◆ TASK GOAL: Using the PCK tutorial below, explain in one or two sentences what leads PCK to output a ledger on the terminal as missing.

◆ TEXT PROVIDED:
====

- Tools
- PCK
Tutorials
Currently, PCK provides several commands to check the consistency between the Pulsar and the storage, including the BookKeeper and the tiered storage (GCS, AWS). This document guides you how to find orphan ledgers, detect missing ledgers, delete under-replicated ledgers, and load inactive topics.
Detect missing ledgers
PCK gets all ledgers from a topic and then tries to find them in the storage. If a ledger is not found in the storage, the missing ledger is output on the terminal. You can use the detect-missing-ledger
command to detect the ledger that exists in the Pulsar metadata but not in the Bookie or the tiered storage.
Detect missing ledgers from Bookie
You can use the sn-pulsar-tools pck bookie detect-missing-ledger [options]
command to detect the missing ledgers from the Bookie.
This table lists available options for the sn-pulsar-tools pck bookie detect-missing-ledger
command.

====

◆ SUPPLIED INFORMATION:
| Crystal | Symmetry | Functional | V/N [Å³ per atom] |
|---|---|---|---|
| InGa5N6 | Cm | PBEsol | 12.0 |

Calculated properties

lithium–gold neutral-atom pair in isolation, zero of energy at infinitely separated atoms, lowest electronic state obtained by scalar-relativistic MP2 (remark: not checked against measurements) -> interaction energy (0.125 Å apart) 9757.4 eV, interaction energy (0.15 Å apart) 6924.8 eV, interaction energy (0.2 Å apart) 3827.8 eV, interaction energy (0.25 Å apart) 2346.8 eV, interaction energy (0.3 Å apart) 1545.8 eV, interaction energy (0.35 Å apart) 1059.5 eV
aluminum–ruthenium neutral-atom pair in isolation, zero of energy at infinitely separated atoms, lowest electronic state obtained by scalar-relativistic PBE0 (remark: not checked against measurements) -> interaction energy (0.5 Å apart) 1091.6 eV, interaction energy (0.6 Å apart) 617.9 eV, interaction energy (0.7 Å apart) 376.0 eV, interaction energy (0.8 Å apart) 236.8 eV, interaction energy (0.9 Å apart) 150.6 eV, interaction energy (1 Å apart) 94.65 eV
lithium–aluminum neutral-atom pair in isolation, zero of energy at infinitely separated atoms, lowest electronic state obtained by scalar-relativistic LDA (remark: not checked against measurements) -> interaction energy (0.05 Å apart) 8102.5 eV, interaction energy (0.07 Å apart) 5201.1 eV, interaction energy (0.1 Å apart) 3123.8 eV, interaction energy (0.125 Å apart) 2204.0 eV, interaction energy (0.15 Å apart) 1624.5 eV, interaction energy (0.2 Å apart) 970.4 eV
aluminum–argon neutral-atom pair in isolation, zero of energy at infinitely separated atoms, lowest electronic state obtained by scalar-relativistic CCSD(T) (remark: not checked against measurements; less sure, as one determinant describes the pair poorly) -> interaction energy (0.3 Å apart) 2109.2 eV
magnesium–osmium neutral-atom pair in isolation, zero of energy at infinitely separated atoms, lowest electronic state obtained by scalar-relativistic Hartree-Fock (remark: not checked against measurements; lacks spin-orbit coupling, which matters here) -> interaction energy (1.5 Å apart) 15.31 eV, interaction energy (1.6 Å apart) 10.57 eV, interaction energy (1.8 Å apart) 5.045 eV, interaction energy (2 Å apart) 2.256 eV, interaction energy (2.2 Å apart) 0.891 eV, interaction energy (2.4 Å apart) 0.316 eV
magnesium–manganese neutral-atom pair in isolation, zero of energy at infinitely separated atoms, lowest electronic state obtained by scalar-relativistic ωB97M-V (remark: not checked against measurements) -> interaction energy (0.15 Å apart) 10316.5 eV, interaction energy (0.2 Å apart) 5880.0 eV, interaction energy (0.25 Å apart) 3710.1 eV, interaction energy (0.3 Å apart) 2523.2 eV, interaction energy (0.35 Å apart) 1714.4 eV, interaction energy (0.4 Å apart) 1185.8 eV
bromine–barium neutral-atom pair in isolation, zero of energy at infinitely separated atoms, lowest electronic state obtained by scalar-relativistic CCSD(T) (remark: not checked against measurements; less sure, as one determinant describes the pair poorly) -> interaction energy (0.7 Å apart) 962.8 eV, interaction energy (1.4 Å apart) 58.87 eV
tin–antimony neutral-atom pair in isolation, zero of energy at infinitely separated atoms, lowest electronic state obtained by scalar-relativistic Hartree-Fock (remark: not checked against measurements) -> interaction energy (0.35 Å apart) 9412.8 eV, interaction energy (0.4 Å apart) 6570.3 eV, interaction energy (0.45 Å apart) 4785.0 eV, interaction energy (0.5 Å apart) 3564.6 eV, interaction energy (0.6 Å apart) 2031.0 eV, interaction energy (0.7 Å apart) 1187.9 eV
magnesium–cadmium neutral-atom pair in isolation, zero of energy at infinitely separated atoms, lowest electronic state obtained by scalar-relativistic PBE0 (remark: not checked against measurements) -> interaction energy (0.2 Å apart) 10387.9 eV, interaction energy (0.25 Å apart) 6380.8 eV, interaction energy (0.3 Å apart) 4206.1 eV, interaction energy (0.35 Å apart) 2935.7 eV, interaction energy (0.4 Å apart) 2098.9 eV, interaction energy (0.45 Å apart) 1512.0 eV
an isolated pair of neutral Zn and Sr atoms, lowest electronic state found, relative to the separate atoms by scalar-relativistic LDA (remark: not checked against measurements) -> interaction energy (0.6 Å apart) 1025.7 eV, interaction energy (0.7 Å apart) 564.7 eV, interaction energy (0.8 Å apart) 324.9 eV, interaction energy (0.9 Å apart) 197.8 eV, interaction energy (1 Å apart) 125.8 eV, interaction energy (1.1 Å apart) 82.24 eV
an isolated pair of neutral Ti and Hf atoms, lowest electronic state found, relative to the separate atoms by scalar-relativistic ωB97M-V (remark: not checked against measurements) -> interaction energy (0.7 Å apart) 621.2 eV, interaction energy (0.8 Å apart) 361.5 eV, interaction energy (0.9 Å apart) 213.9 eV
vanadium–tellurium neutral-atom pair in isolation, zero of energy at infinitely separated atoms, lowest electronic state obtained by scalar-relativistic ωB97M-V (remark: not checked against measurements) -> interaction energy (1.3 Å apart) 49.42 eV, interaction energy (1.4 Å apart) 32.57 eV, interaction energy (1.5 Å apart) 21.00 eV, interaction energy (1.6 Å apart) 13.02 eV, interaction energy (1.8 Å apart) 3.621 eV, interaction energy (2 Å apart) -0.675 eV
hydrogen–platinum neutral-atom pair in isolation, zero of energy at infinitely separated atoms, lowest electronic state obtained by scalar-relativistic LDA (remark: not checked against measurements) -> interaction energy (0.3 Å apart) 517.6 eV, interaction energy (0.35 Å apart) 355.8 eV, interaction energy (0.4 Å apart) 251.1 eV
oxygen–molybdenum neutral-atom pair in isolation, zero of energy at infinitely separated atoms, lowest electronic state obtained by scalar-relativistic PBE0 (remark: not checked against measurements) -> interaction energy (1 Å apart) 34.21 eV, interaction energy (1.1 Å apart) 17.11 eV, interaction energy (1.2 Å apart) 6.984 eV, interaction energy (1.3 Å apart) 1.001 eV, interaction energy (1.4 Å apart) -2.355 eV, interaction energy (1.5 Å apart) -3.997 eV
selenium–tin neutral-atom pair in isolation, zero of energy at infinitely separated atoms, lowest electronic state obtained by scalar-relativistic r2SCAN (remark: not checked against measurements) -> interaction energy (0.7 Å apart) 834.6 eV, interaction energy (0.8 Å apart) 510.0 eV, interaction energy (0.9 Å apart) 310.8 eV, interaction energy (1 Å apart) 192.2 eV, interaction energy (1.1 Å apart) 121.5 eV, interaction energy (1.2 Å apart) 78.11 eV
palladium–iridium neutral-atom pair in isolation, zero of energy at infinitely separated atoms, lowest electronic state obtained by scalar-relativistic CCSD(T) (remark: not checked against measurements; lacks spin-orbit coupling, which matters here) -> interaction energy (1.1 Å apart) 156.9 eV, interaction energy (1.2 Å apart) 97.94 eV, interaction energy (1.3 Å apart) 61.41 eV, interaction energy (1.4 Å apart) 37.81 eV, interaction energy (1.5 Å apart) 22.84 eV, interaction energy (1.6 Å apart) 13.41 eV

====

◆ TASK RESPONSE: PCK gets all ledgers from a topic and then tries to find them in the storage. A ledger is output on the terminal as missing because it is not found there.